The Minnesota Timberwolves had their 2012-2013 season derailed by injuries to multiple key players, but their primary shortcoming on the floor was a lack of proficiency from long range and an overall lack of scoring punch from the perimeter. Surely injuries to many of their better shooters played a role, but adding a shooting guard that can make perimeter shots and match up well defensively with others at the position should be the team’s top offseason priority.
Monta Ellis had a solid season for the Milwaukee Bucks in 2012-2013, averaging 19.2 points, 6.0 assists, 3.9 rebounds and 2.1 steals per game while playing all 82 games. He was not quite as good in the Bucks’ first-round playoff loss to the Miami Heat, averaging 14.3 points, 5.5 assists, 3.3 rebounds and 2.5 steals per game in the four-game sweep.
The Bucks are facing a lot of potential turnover this offseason, with some notable players that are potential free agents and the future of coach Jim Boylan up in the air. Ellis is among the players who may not be back in Milwaukee, as he has an $11 million player option for next season. If he chooses to decline the option and become an unrestricted free agent, multiple teams will surely have interest. Should the Timberwolves be among them?
Ellis has been a fairly prolific scorer over his eight NBA seasons (516 games), averaging 19.4 points per game overall with four seasons averaging over 20 points per game. His contributions elsewhere on the stat sheet should not be overlooked, with career averages of 4.7 assists, 3.7 rebounds and 1.7 steals per game.
But Ellis made less than 29 percent of his three pointers this season, and he has made less than 32 percent (31.8 percent) of his attempts from beyond the arc during his career. The Timberwolves, or any other team, would surely like better efficiency than that, particularly since Ellis finished this past regular season with the fourth-most field goal attempts in the league (1,436).
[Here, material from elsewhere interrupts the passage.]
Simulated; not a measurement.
{"formula": "YAlTiO5", "space_group": "Pbam", "property": "Seebeck coefficient against doping and temperature", "of": {"carriers": "holes"}, "method": {"name": "Boltzmann equation at a constant relaxation time, on HSE06's bands with spin–orbit coupling, as our own script fitted them to its levels and r²SCAN's", "program": "The DFT code and BoltzTraP2 26.3.1", "known_error": "In our only tests with gaps over 1 eV in r²SCAN, on three oxides and TiCoSb, whose gaps reach 2.2 eV, it fell short of all 14 measured coefficients, typically by a third."}, "notes": ["BoltzTraP2 interpolated the bands from 64 k-points that symmetry leaves distinct, and misses further points near the edges by about 2 meV.", "Each mass is that of one parabolic band with as many holes and the same conductivity or Seebeck coefficient.", "The values without an axis are for grains of all orientations side by side.", "While one sign of carrier conducts, the coefficient depends on how the relaxation time changes with energy, and not on its length. The second set of values has scattering in proportion to the density of states, which in doped crystals missed measurements by more, nearly always falling short, and sometimes had the wrong sign.", "Doping only moves the Fermi level in the static crystal's bands, which is crude at 10²¹ per cm³. Phonon drag and polarons are left out, and whether the crystal can be so doped or so heated isn't calculated.", "The remaining notes are on the crystal's structure and ground state.", "In a wide-gap oxide of Ti, V, Nb, Ta, Mo or W, the gap in r²SCAN is typically 0 to 15% below the measured edge of absorption, by our tests."], "caution": "Some of these results are doubtful; see the notes after them.", "structure": {"cell": {"a": 7.351, "b": 8.407, "c": 5.659}, "sites": [["Y", "4g", 0.1411, 0.3296, 0], ["Al", "4e", 0, 0, 0.243], ["Ti", "4h", 0.1236, 0.6464, 0.5], ["O", "4f", 0, 0.5, 0.2775], ["O", "4g", 0.1599, 0.0583, 0], ["O", "4h", 0.1496, 0.0723, 0.5], ["O", "8i", 0.1084, 0.7945, 0.2511]], "relaxed_in": "r²SCAN", "starting_structure": "a guess, made by putting other elements into another crystal's structure, and relaxing or resizing it with learned potentials"}, "values": {"net_doping_per_cm3": [1e+18, 1e+19, 1e+20, 1e+21], "seebeck_coefficient_microvolt_per_K": {"300 K": [761, 563, 366, 174], "600 K": [825, 627, 428, 231], "900 K": [867, 669, 471, 274]}, "seebeck_coefficient_with_scattering_by_density_of_states_microvolt_per_K": {"300 K": [685, 487, 293, 121], "600 K": [796, 597, 400, 210], "900 K": [854, 656, 458, 264]}, "seebeck_coefficient_by_axis_microvolt_per_K": {"a": {"300 K": [774, 576, 382, 216], "600 K": [859, 661, 463, 266], "900 K": [911, 713, 515, 319]}, "b": {"300 K": [761, 562, 365, 170], "600 K": [805, 606, 408, 207], "900 K": [835, 636, 438, 238]}, "c": {"300 K": [759, 561, 364, 172], "600 K": [845, 647, 449, 255], "900 K": [892, 694, 495, 299]}}, "conductivity_over_relaxation_time_1e18_per_ohm_m_s": {"300 K": [0.0039, 0.039, 0.39, 3.5], "600 K": [0.0025, 0.025, 0.25, 2.3], "900 K": [0.0019, 0.019, 0.19, 1.8]}, "conductivity_over_relaxation_time_by_axis_1e18_per_ohm_m_s": {"a": {"300 K": [0.00083, 0.0082, 0.081, 0.73], "600 K": [0.00066, 0.0066, 0.066, 0.64], "900 K": [0.00061, 0.0061, 0.061, 0.6]}, "b": {"300 K": [0.0067, 0.067, 0.66, 6.1], "600 K": [0.0039, 0.039, 0.39, 3.6], "900 K": [0.0027, 0.027, 0.27, 2.5]}, "c": {"300 K": [0.0042, 0.042, 0.41, 3.7], "600 K": [0.0028, 0.028, 0.28, 2.7], "900 K": [0.0025, 0.025, 0.24, 2.4]}}, "fermi_level_below_the_valence_band_top_eV": {"300 K": [-0.16, -0.1, -0.04, 0.02], "600 K": [-0.4, -0.28, -0.16, -0.03], "900 K": [-0.64, -0.46, -0.28, -0.1]}, "conductivity_mass_in_electron_masses": {"300 K": [7.2, 7.2, 7.3, 8.0], "600 K": [11, 11, 11, 12], "900 K": [15, 15, 15, 15]}, "seebeck_mass_in_electron_masses": {"300 K": [8.0, 8.0, 7.9, 7.6], "600 K": [6.5, 6.5, 6.5, 6.2], "900 K": [6.0, 6.0, 6.0, 5.9]}, "highest_power_factor_over_relaxation_time_1e10_W_per_m_K2_s": {"300 K": 11, "600 K": 12, "900 K": 14}, "doping_at_that_power_factor_per_cm3": {"300 K": 9e+20, "600 K": 1e+21, "900 K": 1e+21}, "seebeck_coefficient_at_that_power_factor_microvolt_per_K": {"300 K": 183, "600 K": 231, "900 K": 274}, "gap_of_these_bands_eV": 5.2}, "ground_state": {"method": "r²SCAN", "program": "dft", "energy_above_hull_meV_per_atom": 0, "magnetic_order": "none"}, "notes_on_the_results": {"notes": ["The holes are so heavy that they may hop rather than move in bands, which the calculation assumes.", "The bands are r²SCAN's, corrected by a fit to HSE06's own levels at 36 k-points. Near the edges the fit misses a point that is left out of it by about 7 meV, on average.", "The bands have a gap of 5.20 eV, against a gap of 3.94 eV in r²SCAN with spin–orbit coupling.", "Within 0.3 eV of their top, the valence bands have maxima at the zone-boundary point k = (0, 0, 0.5) (one valley), at the zone-boundary point k = (0.5, 0, 0.5) (one valley, 0.03 eV lower), at Γ (one valley, 0.06 eV lower), at a point near k = (0, 0, 0.11) (2 valleys, 0.10 eV lower) and further off at other points. Here k is in the reciprocal axes of the conventional cell. Valleys with a barrier of under 15 meV between them count as one.", "The highest power factor is sought among the dopings of 10¹⁷ to 10²¹ per cm³ that give the coefficient the carriers' own sign, and leave the Fermi level within 0.5 eV of the gap. At 600 and 900 K it is still rising at one of those limits."]}, "run_times": {"this_property": ["r²SCAN+SOC single point with band energies, 5 runs (32 atoms, 24 k-points): from 12 s (bands at 6 k-points) to 51 s (bands at 34 k-points) on 16 vCPUs, summing to 2.5 min.", "Gaussian-process model of a hybrid's correction to the bands, 3 runs: 1 to 2 s each on 4 vCPUs (AMD EPYC), summing to 5 s.", "HSE06+SOC single point with band energies, 4 runs (32 atoms, 12 k-points, light settings): from 1.8 min (bands at 6 k-points) to 3.2 min (bands at 9 k-points) on 32 vCPUs (Intel Xeon), summing to 9.8 min.", "BoltzTraP2, band interpolation and Boltzmann transport (32 atoms, 30 bands, 64 irreducible k-points): 8 s on 4 vCPUs (AMD EPYC).", "BoltzTraP2, band interpolation and search for valleys (32 atoms, 30 bands, 64 irreducible k-points): 3 s on 4 vCPUs (AMD EPYC).", "Together these used 5.9 vCPU-hours."]}}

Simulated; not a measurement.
{"formula": "Zr4PdAg", "space_group": "Cmmm", "property": "optical response and colour of a metal", "method": {"name": "r²SCAN", "program": "dft", "known_error": "In our tests on 21 metals, its reflectance near 633 nm missed the measured one by 4 percentage points in the median, but by 19 to 28 in copper, TiN and AuAl₂, and in an earlier test by 38 in VN."}, "notes": ["The spectrum is that of independent particles, without local fields or spin–orbit coupling. The free electrons' damping isn't calculated, but taken as 0.1 eV. The transitions between bands are smeared by 0.1 eV, and their lifetimes, which would smooth peaks and dips, are left out.", "A reflectance is a flat surface's at normal incidence, and the colour is that of its mirror reflection in daylight. They and ε are means over polarisations. The film is free-standing and has that mean ε, and the sunlight is AM1.5G. The sphere is far smaller than the wavelength, and a value for a range is a mean over photon energy.", "The lowest plasmon is taken as the first energy at which ε₁ rises through zero with an ε₂ under 2, or under 5 if that zero is sharp. The strongest peak of energy loss can lie far higher. Over 8 eV ε₁ often grazes zero, so the plasmon can be many eV wide, and another zero could have counted. Its energy hasn't been tested against measurement."], "structure": {"cell": {"a": 4.586, "b": 11.774, "c": 4.591}, "sites": [["Zr", "4i", 0, 0.3407, 0], ["Zr", "4j", 0, 0.1606, 0.5], ["Pd", "2a", 0, 0, 0], ["Ag", "2c", 0.5, 0, 0.5]], "relaxed_in": "r²SCAN", "starting_structure": "a calculated one from the Open Quantum Materials Database"}, "values": {"unscreened_plasma_energy_of_free_electrons_eV": 3.7, "least_unscreened_plasma_energy_over_polarisations_eV": 3.48, "polarisation_of_plasmon_and_onset": "along b", "lowest_plasmon_eV": 13.93, "interband_onset_eV": null, "reflectance_percent": {"450 nm": 60, "550 nm": 60, "633 nm": 64, "650 nm": 64}, "permittivity_at_633_nm": {"ε1": -5.7, "ε2": 31}, "interband_ε2": {"0.5 eV": 39, "0.75 eV": 54, "1 eV": 37, "1.25 eV": 31, "1.5 eV": 32, "2 eV": 29, "3 eV": 14, "5 eV": 9.0}, "plasmonic_quality_−ε1/ε2_at_633_nm": 0.18, "colour_CIELAB": {"L*": 82, "a*": 2, "b*": 1, "C*": 2}, "sunlight_absorbed_by_an_opaque_piece_percent": 39, "daylight_through_a_10_nm_film_percent": 17, "width_of_hyperbolic_range_eV": 0.0, "absorption_of_a_small_sphere_in_water_um2_per_um3": {"400 to 700 nm": 13, "700 to 1350 nm": 3.9}, "mean_interband_ε2_from_800_to_2500_nm": 38}, "ground_state": {"method": "r²SCAN", "program": "dft", "energy_above_hull_meV_per_atom": 12, "magnetic_order": "none"}, "notes_on_the_results": {"notes": ["The free electrons' plasma energy is 3.70 eV (3.7 along a, 3.9 along b and 3.5 along c). The plasmon is given for light polarised along b, where the crystal conducts best. That polarisation's ε₁ first rises through zero at 0.56 eV, but with an ε₂ of 65 that is too damped to count as a plasmon. The lowest zero that is sharp, or has little loss, is the plasmon at 13.93 eV.", "Up to 8 eV, the mean ε₂ of the transitions between bands has local peaks of 54 at 0.8 eV and 11 at 4.4 eV. For light polarised along b, the ε₂ of the transitions between bands is already over 1 at 0.3 eV, the lowest energy that is looked at, so no onset is given. A clear window, in which it stays under 1 just above the plasmon, is looked for only where the plasmon lies under 5 eV.", "At 633 nm, depending on the polarisation, it reflects 62% along a, 67% along b and 63% along c, a contrast of 6 points by the unrounded values.", "Between 0.5 and 5 eV, a small sphere of it in water absorbs with its most prominent peak at 3.64 eV, where its cross-section for each volume is 46 μm² per μm³ and ε is −0.90 + 6.1i for the polarisation that absorbs most. By 5 eV that cross-section has risen further, to 59. The sphere's plasmon needs ε₁ near −3.5 and a small ε₂.", "From 3.76 eV to 4.92 eV, ε₁ is negative for one polarisation and positive for another, and that is the widest of several such stretches. But to count as hyperbolic it has to be larger in size than ε₂ in both, and no such range is 0.05 eV wide. Within that stretch it comes nearest at 3.89 eV, where ε is −1.4 + 9.5i along a, 1.1 + 6.4i along b and −1.6 + 9.1i along c.", "The remaining notes are on the crystal's structure and ground state.", "The crystal lies 12 meV per atom above another structure of this formula, one from OQMD in space group P4/mmm."]}, "run_times": {"this_property": ["r²SCAN single point with independent-particle optics (6 atoms, 480 k-points, 240-point k-mesh for the optics, 105 bands, k·p interpolation between the k-points): 77 s on 4 vCPUs (AMD EPYC)."]}}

Ellis offensive skill set is surely that of a shooting guard, and he has played some point guard during his career as well. That flexibility stands to enhance his value on the free agent market, but the Timberwolves already have plenty of capable ball handlers that fit the profile of a backcourt “tweener”, for lack of a better term. Add in his potential asking price, and whoever winds up in charge of Minnesota’s front office going forward should be able to find a better free agent fit than Ellis.